■ **Exercise aim**: Which lines of the entries hold the string "orthorhombic"? Copy each one.

(Stored data)
——
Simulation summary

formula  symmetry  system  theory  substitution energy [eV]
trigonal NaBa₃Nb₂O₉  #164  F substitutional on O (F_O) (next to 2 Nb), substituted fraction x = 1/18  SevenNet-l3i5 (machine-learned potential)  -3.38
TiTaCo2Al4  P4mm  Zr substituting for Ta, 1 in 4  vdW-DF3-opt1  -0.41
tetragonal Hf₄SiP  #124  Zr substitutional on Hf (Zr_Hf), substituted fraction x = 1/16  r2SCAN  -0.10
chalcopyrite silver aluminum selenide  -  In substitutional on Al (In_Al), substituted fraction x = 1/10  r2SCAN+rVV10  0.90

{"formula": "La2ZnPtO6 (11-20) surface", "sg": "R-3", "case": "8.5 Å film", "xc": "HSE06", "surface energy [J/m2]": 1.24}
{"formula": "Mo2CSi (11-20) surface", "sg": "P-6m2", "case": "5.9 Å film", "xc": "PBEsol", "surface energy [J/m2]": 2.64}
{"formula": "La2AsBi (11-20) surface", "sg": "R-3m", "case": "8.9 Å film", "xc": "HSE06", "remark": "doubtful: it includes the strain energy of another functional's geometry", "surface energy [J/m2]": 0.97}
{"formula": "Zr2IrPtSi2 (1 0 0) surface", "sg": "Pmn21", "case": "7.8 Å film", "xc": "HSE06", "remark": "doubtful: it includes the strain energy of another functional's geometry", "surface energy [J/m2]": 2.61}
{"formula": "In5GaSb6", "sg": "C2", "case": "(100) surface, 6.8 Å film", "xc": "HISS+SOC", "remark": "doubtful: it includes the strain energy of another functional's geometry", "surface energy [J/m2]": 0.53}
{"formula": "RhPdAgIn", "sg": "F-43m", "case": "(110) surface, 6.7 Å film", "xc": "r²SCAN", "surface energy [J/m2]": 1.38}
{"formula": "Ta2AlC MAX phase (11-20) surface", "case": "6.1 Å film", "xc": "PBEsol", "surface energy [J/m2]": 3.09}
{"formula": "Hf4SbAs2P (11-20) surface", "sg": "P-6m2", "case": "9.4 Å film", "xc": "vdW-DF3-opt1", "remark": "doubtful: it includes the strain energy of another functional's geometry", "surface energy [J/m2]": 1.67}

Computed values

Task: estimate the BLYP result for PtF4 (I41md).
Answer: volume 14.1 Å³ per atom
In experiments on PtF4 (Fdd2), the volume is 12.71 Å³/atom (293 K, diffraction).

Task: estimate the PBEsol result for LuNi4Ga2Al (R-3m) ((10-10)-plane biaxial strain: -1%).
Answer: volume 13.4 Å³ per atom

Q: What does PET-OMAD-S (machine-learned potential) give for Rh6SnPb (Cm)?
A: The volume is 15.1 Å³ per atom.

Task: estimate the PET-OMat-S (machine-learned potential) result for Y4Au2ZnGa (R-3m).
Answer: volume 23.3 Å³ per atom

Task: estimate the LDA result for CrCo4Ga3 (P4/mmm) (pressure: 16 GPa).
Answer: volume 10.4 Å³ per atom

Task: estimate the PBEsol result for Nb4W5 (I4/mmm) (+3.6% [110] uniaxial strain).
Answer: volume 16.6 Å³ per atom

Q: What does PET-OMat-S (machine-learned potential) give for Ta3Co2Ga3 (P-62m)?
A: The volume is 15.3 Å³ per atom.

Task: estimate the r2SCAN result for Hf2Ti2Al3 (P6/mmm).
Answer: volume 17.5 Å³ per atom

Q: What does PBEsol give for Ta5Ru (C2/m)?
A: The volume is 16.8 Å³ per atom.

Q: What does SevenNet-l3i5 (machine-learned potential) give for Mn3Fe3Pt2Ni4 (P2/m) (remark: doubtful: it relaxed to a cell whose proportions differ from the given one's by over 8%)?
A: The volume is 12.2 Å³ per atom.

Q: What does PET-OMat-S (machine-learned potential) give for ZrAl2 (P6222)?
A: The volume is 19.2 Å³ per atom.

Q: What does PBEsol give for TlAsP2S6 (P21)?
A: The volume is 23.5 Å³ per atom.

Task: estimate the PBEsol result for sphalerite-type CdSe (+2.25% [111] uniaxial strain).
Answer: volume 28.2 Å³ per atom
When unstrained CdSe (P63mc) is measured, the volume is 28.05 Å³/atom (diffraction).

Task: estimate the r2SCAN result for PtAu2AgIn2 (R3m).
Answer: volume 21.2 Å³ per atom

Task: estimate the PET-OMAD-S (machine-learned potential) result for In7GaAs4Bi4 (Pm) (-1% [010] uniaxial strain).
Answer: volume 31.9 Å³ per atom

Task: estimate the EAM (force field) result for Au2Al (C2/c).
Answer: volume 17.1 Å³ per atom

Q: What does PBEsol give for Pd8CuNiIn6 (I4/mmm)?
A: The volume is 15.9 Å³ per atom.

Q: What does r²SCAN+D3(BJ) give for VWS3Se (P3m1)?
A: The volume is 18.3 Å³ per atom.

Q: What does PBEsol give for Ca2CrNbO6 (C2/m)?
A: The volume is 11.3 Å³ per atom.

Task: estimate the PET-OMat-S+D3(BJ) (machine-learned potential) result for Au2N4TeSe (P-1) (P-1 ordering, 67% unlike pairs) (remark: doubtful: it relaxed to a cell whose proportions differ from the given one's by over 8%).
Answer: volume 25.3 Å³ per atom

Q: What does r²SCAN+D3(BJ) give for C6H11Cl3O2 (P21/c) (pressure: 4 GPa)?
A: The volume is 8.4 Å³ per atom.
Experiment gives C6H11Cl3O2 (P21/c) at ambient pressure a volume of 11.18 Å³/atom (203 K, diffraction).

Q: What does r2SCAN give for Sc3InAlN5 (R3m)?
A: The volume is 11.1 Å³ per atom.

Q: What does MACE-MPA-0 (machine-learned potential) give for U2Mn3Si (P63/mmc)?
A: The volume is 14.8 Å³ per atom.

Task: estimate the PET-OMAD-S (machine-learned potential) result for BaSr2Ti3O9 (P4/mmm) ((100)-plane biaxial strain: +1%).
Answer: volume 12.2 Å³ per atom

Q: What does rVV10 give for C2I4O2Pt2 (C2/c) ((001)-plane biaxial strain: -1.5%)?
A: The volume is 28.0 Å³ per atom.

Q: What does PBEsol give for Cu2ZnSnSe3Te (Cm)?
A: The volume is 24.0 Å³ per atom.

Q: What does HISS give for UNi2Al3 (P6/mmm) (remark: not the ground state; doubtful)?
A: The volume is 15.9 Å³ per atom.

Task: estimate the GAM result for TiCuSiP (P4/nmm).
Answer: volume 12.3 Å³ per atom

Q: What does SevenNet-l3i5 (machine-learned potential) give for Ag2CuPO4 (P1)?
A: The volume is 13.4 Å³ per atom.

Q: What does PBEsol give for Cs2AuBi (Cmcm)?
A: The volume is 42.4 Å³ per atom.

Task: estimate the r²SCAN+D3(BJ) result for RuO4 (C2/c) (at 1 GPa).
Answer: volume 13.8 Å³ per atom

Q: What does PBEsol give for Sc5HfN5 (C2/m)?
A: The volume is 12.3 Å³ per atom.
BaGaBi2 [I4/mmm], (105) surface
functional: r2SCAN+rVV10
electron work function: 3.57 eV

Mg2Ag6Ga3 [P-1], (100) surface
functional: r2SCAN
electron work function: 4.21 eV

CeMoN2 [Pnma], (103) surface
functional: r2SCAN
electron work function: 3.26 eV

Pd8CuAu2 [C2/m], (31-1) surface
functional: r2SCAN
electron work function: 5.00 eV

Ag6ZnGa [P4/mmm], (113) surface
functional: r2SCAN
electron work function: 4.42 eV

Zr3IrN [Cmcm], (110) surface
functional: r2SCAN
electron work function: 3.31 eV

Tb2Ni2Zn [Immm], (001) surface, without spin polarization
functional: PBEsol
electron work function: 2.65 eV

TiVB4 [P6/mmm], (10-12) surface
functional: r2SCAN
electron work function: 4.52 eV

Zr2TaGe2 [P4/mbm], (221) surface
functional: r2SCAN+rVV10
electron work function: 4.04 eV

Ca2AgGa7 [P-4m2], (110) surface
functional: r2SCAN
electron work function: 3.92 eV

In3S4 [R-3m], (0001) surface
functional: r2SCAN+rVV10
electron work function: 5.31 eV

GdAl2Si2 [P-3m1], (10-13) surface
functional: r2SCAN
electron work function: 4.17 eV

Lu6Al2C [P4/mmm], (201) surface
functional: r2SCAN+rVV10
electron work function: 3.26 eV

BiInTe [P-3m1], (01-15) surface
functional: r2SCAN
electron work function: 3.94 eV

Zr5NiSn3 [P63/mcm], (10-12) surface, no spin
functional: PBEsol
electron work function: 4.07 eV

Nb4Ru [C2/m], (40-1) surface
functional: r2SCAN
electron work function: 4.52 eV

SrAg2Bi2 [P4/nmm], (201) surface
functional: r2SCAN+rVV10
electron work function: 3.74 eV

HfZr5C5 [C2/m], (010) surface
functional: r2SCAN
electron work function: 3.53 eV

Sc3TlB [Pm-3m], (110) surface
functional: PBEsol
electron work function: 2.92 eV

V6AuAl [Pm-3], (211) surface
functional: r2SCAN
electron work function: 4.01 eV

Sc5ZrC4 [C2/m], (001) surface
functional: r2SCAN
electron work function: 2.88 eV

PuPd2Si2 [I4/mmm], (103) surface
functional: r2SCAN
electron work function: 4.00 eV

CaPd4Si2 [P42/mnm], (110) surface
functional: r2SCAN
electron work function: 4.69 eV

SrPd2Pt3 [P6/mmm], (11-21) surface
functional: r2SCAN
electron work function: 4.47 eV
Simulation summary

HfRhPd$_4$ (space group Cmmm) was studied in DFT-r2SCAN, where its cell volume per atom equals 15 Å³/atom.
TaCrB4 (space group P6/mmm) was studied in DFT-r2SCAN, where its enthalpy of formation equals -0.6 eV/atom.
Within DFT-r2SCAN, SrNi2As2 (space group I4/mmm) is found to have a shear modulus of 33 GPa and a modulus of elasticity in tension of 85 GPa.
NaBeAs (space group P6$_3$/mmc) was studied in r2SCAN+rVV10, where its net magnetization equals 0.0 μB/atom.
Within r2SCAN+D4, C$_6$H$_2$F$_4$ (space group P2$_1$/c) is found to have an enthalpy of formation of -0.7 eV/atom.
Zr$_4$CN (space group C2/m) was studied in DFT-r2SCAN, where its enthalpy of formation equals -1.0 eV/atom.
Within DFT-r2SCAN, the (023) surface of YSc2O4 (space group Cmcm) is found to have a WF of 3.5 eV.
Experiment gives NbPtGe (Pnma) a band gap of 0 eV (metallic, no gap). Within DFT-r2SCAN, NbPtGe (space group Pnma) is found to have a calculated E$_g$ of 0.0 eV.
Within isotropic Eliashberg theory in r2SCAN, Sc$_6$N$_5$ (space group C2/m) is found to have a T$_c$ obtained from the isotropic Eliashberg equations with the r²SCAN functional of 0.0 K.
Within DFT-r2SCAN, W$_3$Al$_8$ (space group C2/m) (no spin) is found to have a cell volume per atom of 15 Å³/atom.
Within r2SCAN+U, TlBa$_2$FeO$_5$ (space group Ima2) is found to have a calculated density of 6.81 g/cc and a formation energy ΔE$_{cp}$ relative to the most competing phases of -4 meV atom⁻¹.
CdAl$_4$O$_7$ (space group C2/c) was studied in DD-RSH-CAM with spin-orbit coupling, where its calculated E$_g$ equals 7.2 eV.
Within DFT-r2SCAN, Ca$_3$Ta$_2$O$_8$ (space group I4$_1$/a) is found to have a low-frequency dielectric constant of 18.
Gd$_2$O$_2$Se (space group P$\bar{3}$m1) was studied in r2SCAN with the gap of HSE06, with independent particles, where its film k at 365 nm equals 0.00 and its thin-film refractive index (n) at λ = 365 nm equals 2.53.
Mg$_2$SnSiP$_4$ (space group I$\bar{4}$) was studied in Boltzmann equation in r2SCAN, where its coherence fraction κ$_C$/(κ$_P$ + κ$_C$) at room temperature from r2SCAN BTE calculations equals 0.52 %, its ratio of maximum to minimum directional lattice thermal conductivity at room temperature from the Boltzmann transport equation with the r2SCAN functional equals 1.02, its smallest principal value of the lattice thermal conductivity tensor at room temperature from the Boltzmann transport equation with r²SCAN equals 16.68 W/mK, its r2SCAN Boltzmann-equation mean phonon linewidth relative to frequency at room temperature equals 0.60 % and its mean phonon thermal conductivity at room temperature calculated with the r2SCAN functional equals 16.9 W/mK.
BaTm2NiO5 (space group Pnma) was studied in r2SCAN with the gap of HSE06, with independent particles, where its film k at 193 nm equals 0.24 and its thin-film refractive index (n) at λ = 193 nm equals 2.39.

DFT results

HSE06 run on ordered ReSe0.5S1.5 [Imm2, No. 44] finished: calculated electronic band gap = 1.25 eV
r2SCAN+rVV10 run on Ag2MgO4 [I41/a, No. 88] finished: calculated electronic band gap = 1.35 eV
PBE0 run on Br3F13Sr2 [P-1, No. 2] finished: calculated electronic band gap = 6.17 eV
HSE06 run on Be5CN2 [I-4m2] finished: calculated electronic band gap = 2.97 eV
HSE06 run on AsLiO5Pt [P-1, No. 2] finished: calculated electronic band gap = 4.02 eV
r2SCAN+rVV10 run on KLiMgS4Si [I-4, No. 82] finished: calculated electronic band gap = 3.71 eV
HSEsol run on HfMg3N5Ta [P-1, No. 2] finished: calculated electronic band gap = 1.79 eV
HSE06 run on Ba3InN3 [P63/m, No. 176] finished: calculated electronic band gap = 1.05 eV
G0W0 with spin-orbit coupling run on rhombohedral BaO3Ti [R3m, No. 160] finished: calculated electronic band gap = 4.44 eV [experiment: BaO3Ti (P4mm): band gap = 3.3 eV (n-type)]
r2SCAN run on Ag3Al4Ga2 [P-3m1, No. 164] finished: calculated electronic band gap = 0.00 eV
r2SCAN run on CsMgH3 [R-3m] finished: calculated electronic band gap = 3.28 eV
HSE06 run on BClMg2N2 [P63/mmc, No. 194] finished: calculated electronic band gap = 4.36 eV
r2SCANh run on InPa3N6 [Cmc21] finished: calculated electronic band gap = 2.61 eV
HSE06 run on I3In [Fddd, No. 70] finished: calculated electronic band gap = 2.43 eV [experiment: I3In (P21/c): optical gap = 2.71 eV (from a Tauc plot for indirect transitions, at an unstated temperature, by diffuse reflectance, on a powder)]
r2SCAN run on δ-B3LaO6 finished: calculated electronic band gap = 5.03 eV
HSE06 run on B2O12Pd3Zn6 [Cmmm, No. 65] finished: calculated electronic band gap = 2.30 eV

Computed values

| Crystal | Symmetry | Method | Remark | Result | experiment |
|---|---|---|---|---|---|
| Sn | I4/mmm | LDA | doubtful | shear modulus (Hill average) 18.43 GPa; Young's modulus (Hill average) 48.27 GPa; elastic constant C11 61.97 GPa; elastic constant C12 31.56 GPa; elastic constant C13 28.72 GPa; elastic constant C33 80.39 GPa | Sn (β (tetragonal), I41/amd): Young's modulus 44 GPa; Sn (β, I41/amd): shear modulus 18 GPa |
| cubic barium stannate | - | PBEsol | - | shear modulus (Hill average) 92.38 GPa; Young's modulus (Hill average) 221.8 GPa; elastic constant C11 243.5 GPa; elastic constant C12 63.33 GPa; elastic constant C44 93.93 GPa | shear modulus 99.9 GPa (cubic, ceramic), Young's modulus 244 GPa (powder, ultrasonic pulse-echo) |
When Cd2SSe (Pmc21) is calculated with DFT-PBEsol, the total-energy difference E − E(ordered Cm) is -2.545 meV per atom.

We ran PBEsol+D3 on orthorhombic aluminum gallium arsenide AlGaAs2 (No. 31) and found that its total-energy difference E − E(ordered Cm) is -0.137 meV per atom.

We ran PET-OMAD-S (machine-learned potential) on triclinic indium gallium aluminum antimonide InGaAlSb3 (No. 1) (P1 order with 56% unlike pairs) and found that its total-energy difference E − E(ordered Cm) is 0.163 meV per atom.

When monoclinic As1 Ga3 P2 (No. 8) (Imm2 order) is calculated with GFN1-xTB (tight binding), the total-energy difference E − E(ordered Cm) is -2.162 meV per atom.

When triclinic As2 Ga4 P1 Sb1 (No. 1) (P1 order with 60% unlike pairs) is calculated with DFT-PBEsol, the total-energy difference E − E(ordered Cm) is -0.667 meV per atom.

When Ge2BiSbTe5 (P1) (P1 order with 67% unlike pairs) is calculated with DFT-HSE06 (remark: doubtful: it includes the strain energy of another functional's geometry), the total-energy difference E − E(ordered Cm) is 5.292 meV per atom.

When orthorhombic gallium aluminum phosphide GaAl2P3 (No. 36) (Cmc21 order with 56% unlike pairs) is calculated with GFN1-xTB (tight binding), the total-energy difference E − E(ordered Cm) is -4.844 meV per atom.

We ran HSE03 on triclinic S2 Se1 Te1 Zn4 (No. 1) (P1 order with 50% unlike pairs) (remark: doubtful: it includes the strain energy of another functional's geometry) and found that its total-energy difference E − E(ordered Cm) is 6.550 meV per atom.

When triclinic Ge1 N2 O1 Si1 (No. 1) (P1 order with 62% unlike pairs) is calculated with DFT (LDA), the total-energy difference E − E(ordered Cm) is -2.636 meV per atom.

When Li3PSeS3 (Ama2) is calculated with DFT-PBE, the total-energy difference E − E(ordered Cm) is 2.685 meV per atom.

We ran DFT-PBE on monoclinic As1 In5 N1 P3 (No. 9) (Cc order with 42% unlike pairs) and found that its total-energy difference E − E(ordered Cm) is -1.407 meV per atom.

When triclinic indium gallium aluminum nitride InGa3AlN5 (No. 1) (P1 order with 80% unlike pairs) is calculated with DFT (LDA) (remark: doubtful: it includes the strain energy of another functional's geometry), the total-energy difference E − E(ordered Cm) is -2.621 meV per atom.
——
■ **Result of the task**:
We ran PBEsol+D3 on orthorhombic aluminum gallium arsenide AlGaAs2 (No. 31) and found that its total-energy difference E − E(ordered Cm) is -0.137 meV per atom.
When orthorhombic gallium aluminum phosphide GaAl2P3 (No. 36) (Cmc21 order with 56% unlike pairs) is calculated with GFN1-xTB (tight binding), the total-energy difference E − E(ordered Cm) is -4.844 meV per atom.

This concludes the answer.